Strike forces BA to cancel nearly all flights

A 48-hour strike by thousands of British Airways pilots on Monday and Tuesday caused nearly 100% cancellations of its flights. The action marks first-ever strike by pilots, who want a bigger share of airline's earnings.

"Unfortunately, with no detail from BALPA on which pilots would strike, we had no way of predicting how many would come to work or which aircraft they are qualified to fly, so we had no option but to cancel nearly 100 per cent our flights," the airline said Monday.

This caused a huge knock-on effect on flights before and after the strike, as planes and pilots are part of a network that must be in place to function. This will result in approximately 200,000 passengers facing disruption as almost 1,700 flights have been grounded. BA normally operates up to 850 flights a day.

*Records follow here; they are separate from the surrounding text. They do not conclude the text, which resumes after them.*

Computed values

GaSb (gallium antimonide), In hopping between interstitial positions, 1+ charge state by RPA+ on HSE06's orbitals (remark: HSE06's gap at that k-point is only 0.45 eV in one structure, and the RPA is unsure at small gaps) => migration energy barrier for 3D percolation 1.38 eV
Na2AgAs [Cmcm], (100) surface, ending in Na over AgAs, from the bulk band edges by hybrid DFT (HSE06) => electron affinity 1.8 eV
tetragonal La<sub>2</sub>ZnAl [P4/mmm], (100)-oriented surface, top layer half a layer of ZnAl, then 2 La by DFT (r2SCAN) => mean in-plane tensile surface stress 0.7 N/m
olivine-type calcium thiosilicate, interstitial S (S<sub>i</sub>) by r2SCAN with HSE06 band edges => zero-phonon transition energy for hole capture by the q = -2 defect 2.30 eV, relaxation energy E<sub>rel</sub> (hole capture, initial charge -2) 0.72 eV, mean phonon energy ħω for hole capture at q = -2 26 meV, lower bound on the HR factor for hole capture at charge -2 27.3, classical barrier height E<sub>b</sub> for nonradiative h⁺ capture at q = -2 0.86 eV, PL peak position for radiative hole capture by the -2 charge state 1.57 eV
Calculated properties

* HfZrO4 (P21/m), -0.5% uniaxial strain along [100]: LDA CBM effective mass 0.79 m₀
* WZ GaAs, -0.75% [11-20] uniaxial strain: GW (G₀W₀@PBE) computed energy band gap 1.34 eV [experiment: unstrained GaAs (sphalerite, F-43m): band gap = 1.42 eV (298 K)]
* cubic Cs3Sb (Fm-3m), -2.4% uniaxial strain along [110]: PBE (remark: doubtful) m_h* (harmonic average over directions) 0.630 m₀
* NbTaN2 (Pmm2): PBEsol average DOS within approximately ±0.2 eV of the Fermi level 0.066 states/eV per atom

Computed values

NH3 adsorbed on Ru(0001) precovered with 0.6 cymene per nm², 1.59 nm² cell, cymene: p-cymene by optB88-vdW//rev-vdW-DF2 (remark: the same calculation in rev-vdW-DF2 missed its lab check on clean surfaces) -> energy of adsorption (negative = exothermic) -1.02 eV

Formula, Symmetry, Theory, Remark, Formation energy [eV per atom]
pyrochlore La2Hf2O7, -, PBEsol, doubtful: it includes the strain energy of another functional's geometry, -3.68
Pb4SnS4Se, I4mm, r2SCAN+rVV10, doubtful: it includes the strain energy of another functional's geometry, -0.67
SiGeO4, P63mc, PBEsol+D3(BJ), doubtful: it includes the strain energy of another functional's geometry, -1.94
Hf4Zr4SiCN6, P2/m, MACE-MPA-0 (machine-learned potential), -, -1.42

Calculated properties

crystal & space group & functional & result \\
\hline
ScZr4Se8 & R-3m & r²SCAN & reflectance (450 nm) 26 %; reflectance (550 nm) 41 %; reflectance (633 nm) 31 %; reflectance (650 nm) 30 % \\
CaNbF7 & P21/m & r²SCAN & elastic constant (C46) 1.8 GPa \\
Ir1 Rh5 Y6 & Cmmm, no. 65 & r²SCAN & wavelength (dip in reflectance) 480 nm; reflectance (dip in reflectance) 31 % \\
C13H12S2 & P21212 & r2SCAN+rVV10 & elastic constant (C11) 17.1 GPa; elastic constant (C12) 7.2 GPa; elastic constant (C13) 11.1 GPa; elastic constant (C22) 18.1 GPa; elastic constant (C23) 10.1 GPa; elastic constant (C33) 12.8 GPa \\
DFT results

Compound; Symmetry; System; Method; Electronic density of states near the Fermi level (within about 0.2 eV) [states/eV per atom]
hexagonal Na6GeS; P-6m2; at 1 GPa; GGA-PBE; 0.269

First-principles data

Q: What does LAK on r2SCAN geometries give for an O atom (bonded to 3 Ga; 3.39 Å from the defect) at an O vacancy (charge 0; the missing O was bonded to 1 In, 1 Ga and 1 Zn; nearest metals In at 1.5 Å, Zn at 1.7 Å, Ga at 2.7 Å, Zn at 2.9 Å and Zn at 3.5 Å) in InGaZnO4 in a low-density amorphous state at 4.75 g/cm³ (remark: such values missed their lab check; a learned potential made the glass; includes a lasting rearrangement of the glass)?
A: The quadrupole coupling C_Q of ¹⁷O is 3.01 MHz.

BALPA has said that BA should share more of its profits with its pilots. BA has said the strike action is unjustifiable as its pay offer was fair.

"This strike will have cost the company considerably more than the investment needed to settle this dispute," BALPA General Secretary Brian Strutton said in a statement on the eve of the strike.

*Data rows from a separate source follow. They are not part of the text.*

Computed values

| Compound | Space group | System | Method | Remark | Result |
|---|---|---|---|---|---|
| Mg2Zn2TeSe3 | Fmm2, #42 | -0.75% biaxial strain in the (001) plane | PBE+D3(BJ) | - | harmonic average of the effective mass of holes over crystal directions 0.367 mₑ |
| BaPbTi2O6 | I4mm, #107 | - | LDA | - | harmonic average of the effective mass of holes over crystal directions 0.864 mₑ |
| Cd4ZnSe5 | I-4m2 | +0.8% uniaxial strain along [001] | mBJ | - | harmonic average of the effective mass of holes over crystal directions 0.403 mₑ |
| thortveitite-type magnesium diarsenate | - | - | GGA-PBEsol | - | harmonic average of the effective mass of holes over crystal directions 1.323 mₑ |
| tetragonal Ruddlesden-Popper Sr3Hf2O7 | - | at 6 GPa | r²SCAN | - | harmonic average of the effective mass of holes over crystal directions 1.367 mₑ |
| InAlSb2 | P3m1 | - | LDA | - | harmonic average of the effective mass of holes over crystal directions 0.100 mₑ |
| orthorhombic zinc germanium dinitride | - | +2.4% biaxial strain in the (010) plane | GLLB-SC | - | harmonic average of the effective mass of holes over crystal directions 0.465 mₑ |
| Bi2InGaO6 | P-6m2, #187 | at 3 GPa | GGA-PBE | - | harmonic average of the effective mass of holes over crystal directions 1.333 mₑ |
| WMoSe2Te2 | P3m1 | +2.25% shear strain between [11-20] and [0001] | GLLB-SC | - | harmonic average of the effective mass of holes over crystal directions 1.067 mₑ |
| Cu2GaAlO4 | P-3m1, #164 | - | revTPSS | doubtful | harmonic average of the effective mass of holes over crystal directions 4.013 mₑ |
| In4YSc3N8 | P3m1, #156 | -1% biaxial strain in the (11-20) plane | GGA-PBEsol | - | harmonic average of the effective mass of holes over crystal directions 3.758 mₑ; elastic strain energy 1.515 meV/atom; average in-plane stress (tensile positive) -1.467 GPa |
| W4S5Se3 | Cm, #8 | +1% uniaxial strain along [001] | GFN1-xTB (tight binding) | doubtful | harmonic average of the effective mass of holes over crystal directions 1.261 mₑ |
| Rb5CuSe3 | P-62m, #189 | +3% biaxial strain in the (11-20) plane | GGA-PBE | doubtful: the gap is so narrow that the bands may be inverted | harmonic average of the effective mass of holes over crystal directions 2.868 mₑ |
| SnGeSeTe | Pm, #6 | +1.8% shear strain between [100] and [010] | r2SCAN+rVV10 | - | harmonic average of the effective mass of holes over crystal directions 0.404 mₑ; elastic strain energy 1.002 meV/atom; tangential stress 0.637 GPa |
| CrO3 | Ama2 | - | r2SCAN+rVV10 | doubtful | harmonic average of the effective mass of holes over crystal directions 2.269 mₑ |
| Rb2PdBr4 (rubidium tetrabromopalladate(II)) | P4/mmm, #123 | - | GGA-PBEsol | doubtful | harmonic average of the effective mass of holes over crystal directions 3.418 mₑ |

Calculated properties

| Formula | Space group | Case | Functional | Effective mass of electrons [m0] |
|---|---|---|---|---|
| ScGaP₂O₈ | P-4 | biaxial ε∥ = +2%, (001) plane | GGA-PBEsol | 0.72 |
| Ge3N4 | I-43d | at 15 GPa | rSCAN | 0.26 |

Simulation summary

Ga4AlBAs6 (P3m1), -1% biaxial strain in the (11-20) plane | DFT (PBEsol) | energy relative to the unstrained structure: 2.165 meV/atom | average in-plane stress (σxx + σyy)/2 (tensile > 0): -1.618 GPa
Zn2SiO4-V, -1.5% isotropic strain within the (001) plane | PET-OMAD-S (machine-learned potential) | energy relative to the unstrained structure: 4.005 meV/atom | average in-plane stress (σxx + σyy)/2 (tensile > 0): -4.443 GPa
orthorhombic Fe5Al6 intermetallic (Immm, #71), +1% (010) biaxial strain, out-of-plane dimension fixed | DFT (PBEsol) (remark: doubtful) | energy relative to the unstrained structure: 2.654 meV/atom
Cu (Fm-3m), -1.5% uniaxial strain along [001] | EAM (force field) | energy relative to the unstrained structure: 0.538 meV/atom | uniaxial stress σ (positive in tension): -0.947 GPa
orthorhombic MoPd intermetallic (Pmma, #51), +1.5% isotropic strain within the (100) plane | PET-OMAD-S (machine-learned potential) | energy relative to the unstrained structure: 8.357 meV/atom | average in-plane stress (σxx + σyy)/2 (tensile > 0): 5.851 GPa
monoclinic Mg6Zn3HgS2Te8 (Cm, #8), +1% isotropic strain within the (100) plane | PET-MAD-S 1.6+D3(BJ) (machine-learned potential) | energy relative to the unstrained structure: 1.400 meV/atom | average in-plane stress (σxx + σyy)/2 (tensile > 0): 0.744 GPa
monoclinic Ba3Cu6SiGe2 (C2/m, #12), +2.25% isotropic strain within the (001) plane | hybrid DFT (HSE06) (remark: doubtful) | energy relative to the unstrained structure: 10.59 meV/atom
orthorhombic Rb2Cu2STe (Amm2, #38), +3% strain along [010], no Poisson relaxation | DFT (r2SCAN) | energy relative to the unstrained structure: 1.824 meV/atom | uniaxial stress σ (positive in tension): 0.637 GPa
orthorhombic TiBr2Cl (Amm2, #38), -0.5% isotropic strain within the (100) plane | rev-vdW-DF2 | energy relative to the unstrained structure: 0.146 meV/atom | average in-plane stress (σxx + σyy)/2 (tensile > 0): -0.137 GPa
triclinic C14H16Cl2N2O6 (P-1, #2), +2.4% (100) biaxial strain, out-of-plane dimension fixed | rVV10 | energy relative to the unstrained structure: 1.012 meV/atom | average in-plane stress (σxx + σyy)/2 (tensile > 0): 0.657 GPa
γ-Li3PO4, +2% isotropic strain within the (010) plane | PET-OMAD-S (machine-learned potential) | energy relative to the unstrained structure: 2.683 meV/atom | average in-plane stress (σxx + σyy)/2 (tensile > 0): 2.202 GPa
trigonal ordered Sn0.375Ge0.3125Si0.3125 (P3m1, #156), +2% isotropic strain within the (0001) plane | GFN1-xTB (tight binding) | energy relative to the unstrained structure: 6.729 meV/atom | average in-plane stress (σxx + σyy)/2 (tensile > 0): 2.037 GPa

| Crystal | Space group | Method | Optical reflectivity R at 450 nm [%] | Optical reflectivity R at 550 nm [%] | Optical reflectivity R at 633 nm [%] | Optical reflectivity R at 650 nm [%] |
|---|---|---|---|---|---|---|
| AgAuSn6 intermetallic | #148 | r2SCAN | 81 | 80 | 81 | 82 |
| tantalum ruthenium boride Ta3RuB7 | #63 | r2SCAN | 56 | 63 | 64 | 64 |
| Y2Mg3Cu intermetallic | #166 | r2SCAN | 44 | 53 | 66 | 67 |
| yttrium nickel gallium silicide Y2Ni3GaSi4 | #115 | r2SCAN | 47 | 49 | 46 | 45 |
| nickel antimonide Ni5Sb | #65 | r2SCAN | 56 | 63 | 65 | 65 |
| LaHfAs2 | R-3m | r2SCAN | 38 | 38 | 33 | 32 |
| Y6Ge2SbSe3 | C2/m | r2SCAN+rVV10 | 34 | 33 | 36 | 37 |
| lanthanum rhodium tin antimonide La2Rh4Sn3Sb | #115 | r2SCAN | 42 | 48 | 47 | 48 |
| lanthanum copper germanide LaCuGe | #187 | r2SCAN | 42 | 43 | 43 | 43 |
| La5Y2In | Fmm2 | r2SCAN | 63 | 65 | 65 | 65 |
| NbCoGa | P-62m | r2SCAN | 57 | 58 | 57 | 58 |
| yttrium indium silicide Y4InSi3 | #25 | r2SCAN | 42 | 43 | 40 | 40 |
Computed values

## the gas-phase reaction Zr(MeCp)(OiPr)3 → Zr(MeCp)H(OiPr)2 + Me2CO
PBE0-D3(BJ) results
remark: not checked against measurements
reaction enthalpy at 298 K: 206.5 kJ/mol
reaction entropy at 298 K and 1 bar: 179 J/(mol K)

## the gas-phase reaction ZnMe(NHEt) → ZnHMe + HN=CHMe
r2SCAN-D4//PBE0-D3(BJ) results
remark: not checked against measurements
reaction enthalpy at 298 K: 106.1 kJ/mol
DFT results

1. Cd₂ClP₃ (space group C2/c, #15), (001)-oriented surface, 15.1 Å film: PBE workfunction 5.06 eV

"It is time to get back to the negotiating table and put together a serious offer that will end this dispute."

Flights are set to resume today (September 11) after the strike ends at 23.59 on Tuesday, although there may continue to be some disruption to BA’s services after the end of the stoppage.

In cost and cancellations, the strike will likely cost more than the acrimonious BA cabin crew dispute of 2010-11.

Another walkout planned by pilots on 27th September and BA said it will be in touch with affected passengers “in the next few weeks”, urging passengers to check the contact details the airline has for them are accurate.